Magic for Beginners
By Kelly Link
Reviewed by Emberly Nesbitt
This second collection of short stories by Kelly Link, author of Stranger Things Happen, is hauntingly good and insistently memorable. A group of villagers live in a ‘faery’ handbag, a family’s possessions become possessed, and a boy possibly talks to a probably dead television character through a telephone in a booth he’s inherited in Nevada. Short stories are a tricky genre, most people read a story in passing and then forget it right away, but Kelly Link’s stories in Magic For Beginners are long on imaginative drive and tend to lodge right between the solar plexus and the funny bone where you can’t help but remember them.
Link’s voice is wry and understated, which creates balance for the magical and the out-of-left-field-ness of her vision. You believe her in the story “The Faery Handbag” when she tells you “Before the raiding party arrived, the village packed up all of their belongings and moved into the handbag,” and then you believe her again when she extracts a promise from you that you won’t believe a word of what she says. Link is interested in idiosyncrasies of thought; she mixes beautifully strange tales of the inner life with the otherworldly visitations of villagers and rabbits and giant science fiction spiders. Out of life’s ordinary messes – death or marital tension – she creates a sort of Buffy the Vampire Slayer meets This American Life and in the telling also makes you feel as if you are listening to myths you somehow missed growing up.

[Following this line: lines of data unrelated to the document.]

In₂Li₃ (space group R3̄m) / DFT-PBEsol / average DOS within approximately ±0.2 eV of the Fermi level: 0.207 states/eV per atom
Li₃RbS₂ (space group C2/m), biaxial ε∥ = +2.25%, (100) plane / DFT-HSE06 / lattice constant a: 15.91 Å / cell parameter along the b axis: 4.239 Å / c-axis length: 8.444 Å / D_calc: 2.216 g/cm3 / mean nearest-neighbor separation: 2.524 Å / d_min(Li–first shell): 2.301 Å
ReS₂Se₂V (space group P6̄m2) / DFT (LDA) / average DOS within approximately ±0.2 eV of the Fermi level: 0.934 states/eV per atom / highest spin moment of any atom: 0.000 Bohr magnetons
MnPd₈ (space group I4/mmm), biaxial ε∥ = -1%, (110) plane / DFT-r2SCAN / calculated band gap Eg: 0.00 eV
Al₂Ge₂Sr₃ (space group Immm), biaxial ε∥ = -2.25%, (100) plane / LAK / calculated band gap Eg: 0.00 eV
Co₂Ni₂RuSi₁₀ (space group R3m), -3.6% biaxial (0001) strain at constant perpendicular cell length / DFT-r2SCAN / average DOS within approximately ±0.4 eV of the Fermi level: 0.223 states/eV per atom / strain energy Es: 51.19 meV/atom / average in-plane stress (tensile positive): -19.02 GPa
Br₈C₁₀ (space group P2₁/c) / r²SCAN+D3(BJ)-ATM / effective mass of electrons: 1.66 m0
SSbSc (space group P4/nmm), at the lattice parameters of ScAsS / DFT-HSE06 / calculated band gap Eg: 0.00 eV
carbon dioxide (CO₂) (space group P4₂/mnm), pressurized to 1 GPa / MGGAC / effective mass of electrons: 0.70 m0
Zr2RuGe2 (space group P4/mbm), +0.5% uniaxial strain along [110] / r²SCAN+SOC / average DOS within approximately ±0.2 eV of the Fermi level: 0.311 states/eV per atom / strain energy Es: 0.346 meV/atom / axial stress under uniaxial loading (tensile positive): 1.298 GPa
OSe₃Te (space group P1) / B3PW91 / calculated band gap Eg: 2.11 eV
NaNbTe₂ (space group P6̄m2) / DFT-HSE06 / V/N: 25.2 Å^3/atom
Co₄Si₄TaTi₃ (space group Pmm2) / DFT-r2SCAN / average DOS within approximately ±0.4 eV of the Fermi level: 0.767 states/eV per atom
BaTeBr6 (space group C2/m) / DFT-r2SCAN / effective mass of electrons: 0.33 m0
MgS₆Zn₅ (space group C222) / DFT-r2SCAN / effective mass of electrons: 0.21 m0
C₁₄H₁₀Br₄FeS₉ (space group P1̄), pressurized to 4 GPa / vdW-DF-cx / V/N: 12.9 Å^3/atom; vs expt.: C14H10Br4FeS9 (P-1) at ambient pressure: volume 16.32 Å³/atom (296 K, diffraction)
CdHgSTe (space group P3m1), biaxial ε∥ = +1%, (112̄0) plane / PET-MAD-S 1.6 (machine-learned potential) / V/N: 30.6 Å^3/atom
C₄Cu₂KRb (space group P4̄m2), pressurized to 2 GPa / DFT-r2SCAN / effective mass of electrons: 0.36 m0
As₂Ga₅P₃ (space group C2), [010], [001] shear strain component = +2.25% / DFT-HSE06 / calculated Eg (direct): 2.047 eV / strain energy Es: 2.260 meV/atom / shear stress: 1.506 GPa; vs expt.: GaP0.6As0.4 (alloy, F-43m): smallest direct gap 2.16 eV (polycrystal, 1e+17 carriers per cm³, 300 K, electroreflectance)
Sr2CaCoS6 (space group P21/c), spins alternating (001) planes / DFT-r2SCAN / calculated Eg (direct): 0.448 eV
BaAu3Si (space group P4/nmm) / DFT-r2SCAN / V/N: 22.8 Å^3/atom
MoPt₂ (space group P6/mmm) / rMGGAC / average DOS within approximately ±0.2 eV of the Fermi level: 0.701 states/eV per atom / mean magnitude of the group velocity on the Fermi surface: 5.469 10⁵ m/s
LaO₆TaTi (space group P3̄1c) / DFT-HSE06 / V/N: 13.5 Å^3/atom
Cd₇HgSeTe₇ (space group R3m) / SevenNet-0 (machine-learned potential) / formation enthalpy: -0.46 eV atom⁻¹
Pt₂S₆Ti (space group R3̄), pressurized to 6 GPa / TASK / calculated Eg (direct): 0.786 eV
Ag₃CuSn₂ (space group Amm2) / DFT (LDA) (remark: doubtful: it includes the strain energy of another functional's geometry) / formation enthalpy: 0.06 eV atom⁻¹
BaLaO₆SrTa (space group Cm), [001] axis strained uniaxially by +1.5% / AM05 / calculated Eg (direct): 3.789 eV
CdPb₄Se₂Te₃ (space group R3m) / DFT-HSE06 / lattice constant a: 4.445 Å / c-axis length: 54.30 Å / D_calc: 7.945 g/cm3 / mean nearest-neighbor separation: 3.096 Å
Hf₂MoO₈Zr (space group P4̄2m) / DFT (LDA) (remark: doubtful: it includes the strain energy of another functional's geometry) / formation enthalpy: -3.37 eV atom⁻¹
Cu₄S₃Se (space group P4̄m2) / DFT-PBEsol / B0: 93 GPa
AlO₆SiTa (space group P4₂nm) / TM / hole effective mass (harmonic mean over directions): 1.694 m0
NbTi3Se6Te2 (space group P3m1) / optPBE-vdW / formation enthalpy: -0.88 eV atom⁻¹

Calculated properties

* the gas-phase protolysis InCp + HCOOH → In(HCOO) + CpH: ωB97M-V//ωB97X-D3(BJ) (remark: this method missed its lab check on activation energies) activation enthalpy at 298 K (from separated reactants, singlet path) 51.2 kJ/mol
* perovskite-structured GdScO3, (001) layer biaxially strained by -2%, P21/m space group, pseudocubic a axis no longer than b: PBEsol on r²SCAN+rVV10 geometries (remark: not checked against measurements) mean Born effective charge of Gd along a 4.03 e, mean Born effective charge of Gd along b 3.54 e, mean Born effective charge of Gd along c 4.06 e, mean Born effective charge of Sc along a 4.17 e, mean Born effective charge of Sc along b 3.95 e, mean Born effective charge of Sc along c 4.00 e
* e + Zn(NH2)2 → NH2 + Zn(NH2)+ + 2e (dissociative ionization, gas phase): CCSD(T)//ωB97X-D3(BJ) (remark: not checked against measurements) thermochemical threshold energy at 0 K 11.70 eV
* wurtzite GaN with In on 8.33% of the cation sites, (0001) film at +2% biaxial strain, one quasi-random Ga44In4N48 cell: DFT-PBEsol (remark: not checked against measurements) static permittivity perpendicular to c (at fixed strain) 11.17, static permittivity along c (at fixed strain) 11.91
* h-boron nitride, chlorine substituting for nitrogen: DD-RSH-CAM (remark: a further charge may be stable) highest stable charge 2 e, lowest stable charge -2 e
* wurtzite GaN (P63mc), Rh on Ga's site: DD-RSH-CAM distance from the Rh atom to its nearest neighbour, N (charge -1) 2.12 Å, displacement of the Rh atom from the lattice site (charge -1) 0.03 Å
* hafnon (hafnium orthosilicate), vacancy-mediated chlorine diffusion on the oxygen sublattice, path: the lowest for long-range travel, charge +3: DFT-r2SCAN (remark: a rival form or path lies close; not checked against measurements) migration volume (positive if pressure raises the barrier) 3.0 Å³, slope of the migration barrier with tensile biaxial strain in the (001) plane -21 meV/%, slope of the migration barrier with tensile strain under uniaxial stress along [100] (minimum over orientations) -158 meV/%, slope of the migration barrier with tensile strain under uniaxial stress along [100] (maximum over orientations) 139 meV/%
* InGaZnO4 in the amorphous phase, O atom (bonded to 3 In and 1 Zn; 3.39 Å from the defect) at interstitial H (charge -1; as H on metal; nearest metals Zn at 1.7 Å, In at 1.8 Å, Ga at 2.9 Å, Zn at 3.0 Å and In at 3.2 Å): LAK on r²SCAN geometries (remark: such values missed their lab check; a learned potential made the glass; usually not the lowest form at this charge; includes a lasting rearrangement of the glass; the sign means little, as η is near 1) quadrupole coupling C_Q of ¹⁷O -1.66 MHz
* wurtzite AlN(0001) slab between two WSi2(110) contacts held at equal potential, 8 cation planes thick, tetragonal WSi2 strained to fit the film, abrupt single-domain model: RPBE on r²SCAN+rVV10 geometries (remark: not checked against measurements; an electrode reconstructed) out-of-plane electric field in the film (negative if it opposes the polarization) 1.8 MV/cm
* ZnF2(110) slab, ligand transfer F* + HCl → Cl* + HF, which hands Cl to a top Zn atom (originally bonded to 5 F), lateral cell area of 1.65 nm²: RPBE//r²SCAN+rVV10 (remark: not checked against measurements) reaction energy (from the separated reactants to the separated products) 0.05 eV, reaction energy (from the separated reactants to the adsorbed products, before desorption) -0.26 eV, desorption energy of the gaseous product 0.31 eV, reaction energy (from the separated reactants to the separated products, in the surface's lowest form found) -0.08 eV
* reaction of [Zn(H2O)6]²⁺ with CH4N2O in water to give [Zn(CH4N2O)(H2O)5]²⁺ and H2O, ligand, in any protonation state: urea: PBE0-D3(BJ)/SMD//B3LYP-D4 with no outer waters (remark: the same calculation in ωB97M-V/SMD missed its lab check; the method's mean absolute error on like measurements is 8.8 log units) log10 of the binding constant at 25 °C 0.5
* zinc-blende AlP (F-43m), Fe on Al's site: r²SCAN with HSE06 band edges (remark: this method missed its lab check on levels) zero phonon line (hole capture at charge -1) 1.54 eV, relaxation energy (hole capture at charge -1) 0.12 eV, emission width at 300 K (hole capture at charge -1) 0.18 eV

Task: estimate the r2SCAN result for La2Pt3Ga2 in Cmcm.
Answer: elastic stiffness C44 15.5 GPa, elastic stiffness C55 62.6 GPa and elastic stiffness C66 3.2 GPa

Task: estimate the r2SCAN+rVV10 result for olivine-type SnCa2S4.
Answer: elastic stiffness C11 56.4 GPa, elastic stiffness C12 32.9 GPa, elastic stiffness C13 31.7 GPa, elastic stiffness C22 63.1 GPa, elastic stiffness C23 32.9 GPa and elastic stiffness C33 92.4 GPa

Task: estimate the r2SCAN+rVV10 result for MnPt3O8 in R-3m.
Answer: elastic stiffness C11 359 GPa, elastic stiffness C12 100 GPa, elastic stiffness C13 33.6 GPa, elastic stiffness C33 57.0 GPa, elastic stiffness C44 16.8 GPa and elastic stiffness C14 3.3 GPa

Q: What does r2SCAN give for ScNb3(PO4)6 in R3?
A: The elastic stiffness C11 is 149 GPa, the elastic stiffness C12 is 42.3 GPa, the elastic stiffness C13 is 50.0 GPa, the elastic stiffness C33 is 64.9 GPa, the elastic stiffness C44 is 51.6 GPa and the elastic stiffness C14 is -12.0 GPa.

Task: estimate the r2SCAN result for LiSiB6 in Cmce, orthorhombic.
Answer: elastic stiffness C11 371 GPa, elastic stiffness C12 55.5 GPa, elastic stiffness C13 52.5 GPa, elastic stiffness C22 367 GPa, elastic stiffness C23 46.8 GPa and elastic stiffness C33 478 GPa

Task: estimate the r2SCAN+rVV10 result for SiTe2 in P21/c.
Answer: elastic stiffness C46 0.4 GPa

Q: What does r2SCAN+U give for V3O5 in P-1, triclinic?
A: The elastic stiffness C44 is 88.6 GPa, the elastic stiffness C55 is 93.4 GPa, the elastic stiffness C66 is 94.5 GPa, the elastic stiffness C14 is 5.8 GPa, the elastic stiffness C15 is 1.9 GPa and the elastic stiffness C16 is 1.1 GPa.

Q: What does r2SCAN give for CsCl-type AgY?
A: The elastic stiffness C11 is 106 GPa, the elastic stiffness C12 is 55.7 GPa and the elastic stiffness C44 is 34.5 GPa.
In the lab, AgY (Pm-3m) shows a C11 of 102.4 GPa (300 K, experiment quoted from Morris et al. 2004), a C12 of 54 GPa (300 K, experiment quoted from Morris et al. 2004) and a C44 of 37.2 GPa (300 K, experiment quoted from Morris et al. 2004).

Task: estimate the r2SCAN result for Cu2MgCa2 in Immm, orthorhombic.
Answer: elastic stiffness C11 64.4 GPa, elastic stiffness C12 38.1 GPa, elastic stiffness C13 36.8 GPa, elastic stiffness C22 67.6 GPa, elastic stiffness C23 24.5 GPa and elastic stiffness C33 53.9 GPa

Q: What does r2SCAN give for FeMnLaSi2 in I-4m2, tetragonal?
A: The elastic stiffness C11 is 168 GPa, the elastic stiffness C12 is 40.8 GPa, the elastic stiffness C13 is 61.2 GPa, the elastic stiffness C33 is 165 GPa, the elastic stiffness C44 is 91.0 GPa and the elastic stiffness C66 is 76.1 GPa.

Q: What does r2SCAN give for AuGe2SiP4 in Fmm2, orthorhombic?
A: The elastic stiffness C11 is 120 GPa, the elastic stiffness C12 is 56.0 GPa, the elastic stiffness C13 is 45.3 GPa, the elastic stiffness C22 is 160 GPa, the elastic stiffness C23 is 78.2 GPa and the elastic stiffness C33 is 99.3 GPa.

Q: What does r2SCAN+rVV10 give for Sr3P4 in Fdd2?
A: The elastic stiffness C44 is 31.9 GPa, the elastic stiffness C55 is 27.9 GPa and the elastic stiffness C66 is 33.2 GPa.

Task: estimate the r2SCAN result for Ti3VS6 in R-3.
Answer: elastic stiffness C11 155 GPa, elastic stiffness C12 27.1 GPa, elastic stiffness C13 35.5 GPa, elastic stiffness C33 118 GPa, elastic stiffness C44 55.3 GPa and elastic stiffness C14 -2.3 GPa

Task: estimate the r2SCAN+rVV10 result for C2H2KN5O2 in P21/c, monoclinic.
Answer: elastic stiffness C44 13.1 GPa, elastic stiffness C55 10.5 GPa, elastic stiffness C66 8.7 GPa, elastic stiffness C15 1.7 GPa, elastic stiffness C25 -2.2 GPa and elastic stiffness C35 0.3 GPa

Q: What does r2SCAN give for V2Nb in P63/mmc, hexagonal?
A: The elastic stiffness C11 is 265 GPa, the elastic stiffness C12 is 160 GPa, the elastic stiffness C13 is 164 GPa, the elastic stiffness C33 is 259 GPa and the elastic stiffness C44 is 37.0 GPa.

Q: What does r2SCAN give for Ir2MoNb in P4/mmm, tetragonal?
A: The elastic stiffness C11 is 410 GPa, the elastic stiffness C12 is 267 GPa, the elastic stiffness C13 is 218 GPa, the elastic stiffness C33 is 503 GPa, the elastic stiffness C44 is 179 GPa and the elastic stiffness C66 is 225 GPa.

The stories are littered with real kickers: In “Stone Animals,” which appears in this year’s Best American Short Stories, a woman finds herself living in a haunted house in the country while her husband commutes to work in the city. She finds a “gas mask in a box of wineglasses, and also six recent issues of The New Yorker, which she still might get a chance to read someday. She put the gas mask under the sink and The New Yorkers in the sink. Why not? It was her sink. She could put anything she wanted into it. She took the magazines out again and put them into the refrigerator, just for fun.” In a later story, the titular tale, a teenage boy visiting Las Vegas with his mother observes, “People are walking up and down the sidewalks. Some of them look normal. Others look like they just escaped from a fancy-dress ball at a lunatic asylum. Jeremy hopes they’ve just won lots of money and that’s why they look so startled, so strange. Or maybe they’re all vampires.” The descriptions are delightful, not in the least because they pull up and pin down passing thoughts and bring fanciful notions front and center, but because they make you feel less alone in your own strange little life with your own odd passing thoughts.
Kelly Link’s story collection is alive and kicking. At once wonderfully loopy and tangential, she comes full circle like a sharp rap at the door to make a point. And you won’t soon forget her visit.